NewSouth Books, 347 pp., ISBN: 9781742236025, p/bk, AUS$34.99
Award-winning writer Jacqueline Kent’s highly-acclaimed work A Certain Style: Beatrice Davis, A Literary Life (2018) is now available in an updated second edition from NewSouth Books.
Beatrice Deloitte Davis (1909-1992) was a formidable force in Australian publishing in the mid-twentieth century. The general editor for the nation’s oldest publishing house, Angus & Robertson, Davis curated and edited literary culture for decades, supporting writers as diverse as Thea Astley, Xavier Herbert, Miles Franklin, Hal Porter and Patricia Wrightson. The striking influence of Davis can still be seen on bookstore and library shelves across the country.
In many ways, reading Kent’s work, first published in 2001, is like having dinner with old friends (and the odd, slightly-awkward colleague). There’s the “quiet, dark-haired Queenslander”, Thea Astley (pp. 158-59). The forever complicated and slightly contradictory Miles Franklin who is, as always, in fine (and outspoken) form, declaring: “I may not be a great genius … but nevertheless my tonnage cannot be ignored” (p. 117). With Xavier Herbert, “a bantam rooster of a man with a grating voice” (p. 181), also there vying for attention. Dominating conversation from the head of the table is, of course, Davis. The fabulously talented editor could be bossy, intimate, stubborn. A pianist who was fond of the odd glass of whisky, Davis’ fierce intelligence was always on display. Davis was, too, a gracious and generous mentor but also a stickler for her own construction of literary traditions: she quickly shunned pieces that included too much sex or too much vulgar language. A running theme, underneath the dull roar of conversations and differences of opinion, is the history of Angus & Robertson. The extraordinary story of an iconic Australian publisher with all of its glories and its many failures (the company, founded in 1886, exists today only as an online store owned by Booktopia and as an imprint of HarperCollins Publishers).

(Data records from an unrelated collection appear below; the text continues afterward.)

First-principles data

When Sr7HgSc16Se32 in #12 is calculated with HSEsol, the average volume per atom is 26.2 Å³ per atom.
We ran r²SCAN+rVV10 on the (001) surface of RhBi3 in Pnma and found that its workfunction is 3.94 eV.
When H(i) in La2YPt2 in #148 is calculated with DFT (r2SCAN), the H–host binding energy for a single guest atom is 0.97 eV, the V(host + one H atom) − V(host) is -2.4 Å^3 and the net cell magnetic moment change ΔM for one added H atom is 0.00 Bohr magnetons.
We ran DFT (r2SCAN) on Gd2Zr2O7 in #227 (remark: with most of the surface rearranged) and found that its particle elongation (Gibbs–Wulff construction) is 1, its equilibrium morphology flatness is 1, its area-weighted mean surface energy from the Wulff construction is 1.23 J/m2, its formation energy of a 5 nm nanoparticle is -3.613 eV per atom and its sphericity (Wulff construction) is 0.93.
We ran DFT (r2SCAN) on TaGa2 in I4/mmm and found that its average volume per atom is 16.1 Å³ per atom.
When vacancy-ordered double perovskite Cs2TeCl6 is calculated with DFT (r2SCAN), the ε_elec from r2SCAN is 3.12.
As measured, GeO2 (P42/mnm) has a volume of 9.26 Å³/atom (diffraction). We ran DFT (r2SCAN) on GeO2 in #141 and found that its average volume per atom is 10.3 Å³ per atom.
We ran DFT (r2SCAN) on CaGaI3 in Pnma and found that its net magnetization is 0.00 μB per atom.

Crystal  System  Method  Average bond distance between Ni and the amine N of the ligand [angstrom]  Mean bond length from Ni to the ligand's alcohol OH [Å]  Average Ni–OH₂ bond length [angstrom]  Total number of HBs donated to the outer solvating waters  Hydrogen-bond number N_HB (donor: outer waters, acceptor: solute)
[Ni(C2H7NO)(H2O)4]²⁺ in aqueous solution  octahedral, triplet, ligand bound by 1 alcohol OH and 1 amine N, protonated at coordinated alcohol O; ligand, in any protonation state: ethanolamine  B3LYP-D4/C-PCM with 12 explicit outer waters  2.075  2.143  2.115  9  4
Simulation summary

Cd2ZnSeTe2 [I-4m2], (100) surface, 11.0 Å film / HSE06 hybrid DFT / computed minimum vertical band gap: 2.022 eV
(010)-oriented La2OS2 surface [Cmc21, No. 36], 22.9-Å-thick slab / HISS+SOC / computed minimum vertical band gap: 3.356 eV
| Compound | Case | Theory | Remark | ⁶⁷Zn quadrupole coupling constant (C_Q) [MHz] |
|---|---|---|---|---|
| amorphous InGaZnO4 | Zn atom (bonded to 5 O; 2.88 Å from the defect) at interstitial H (charge -1; as a hydroxyl; nearest metals Zn at 2.4 Å, Zn at 2.4 Å, Zn at 2.4 Å, Zn at 2.9 Å and Zn at 3.0 Å) | LAK on r²SCAN geometries | such values missed their lab check; a learned potential made the glass; metals trap two of the electrons, and in HSE06 such forms are almost never as stable as charge +1; includes a lasting rearrangement of the glass | -16.7 |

Simulation summary

DFT-LDA run on orthorhombic germanium selenide, Bi_Se center, 1 of 16 replaced (remark: doubtful: it includes the strain energy of another functional's geometry) finished: energy of substitution = 1.55 eV
r2SCAN meta-GGA run on orthorhombic zinc silicon nitride in Pna21, No. 33, In_Zn center, 1 of 8 replaced finished: energy of substitution = 3.16 eV
r²SCAN+D3(BJ)-ATM run on yttrium molybdenum oxide (Y6MoO12) in R-3, No. 148, S_O center (next to 4 Y), 1 of 36 replaced (remark: doubtful: it includes the strain energy of another functional's geometry) finished: energy of substitution = 4.62 eV
PET-OMat-S+D3(BJ) (machine-learned potential) run on stannite copper cadmium tin selenide, Ru_Cu center, 1 of 8 replaced finished: energy of substitution = 1.87 eV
Computed values

1. Ce3BeCrS7 (cerium beryllium chromium sulfide) in P63, (10-10) facet, outermost layer a half-occupied layer of Cr, subsurface S, S and CeS, from the bulk band edges: r2SCAN meta-GGA electron affinity 3.9 eV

Much has already been said of Kent and her telling of Davis’ story, with the first edition claiming both the National Biography Prize and the Nita B. Kibble Literary Award in 2002. What is critical to reiterate in this review, is that women are too often forgotten by biographers and historians. To have Beatrice Davis here again, front and centre, is a wonderful achievement for both author and publisher; it is terrific to be reminded of Davis’ contributions to Australian cultural life and of how she “was the kind of woman who hardly seems to exist in Australia anymore” (p. viii). Beatrice Davis made a difference.
It is a pity that the work is not illustrated. There is, however, a new introduction and a very useful index.
A Certain Style is a striking narrative. For students and scholars of Australian literature this biography is essential reading and, for those who do not own the first edition, it is destined to be a favourite volume in many personal libraries.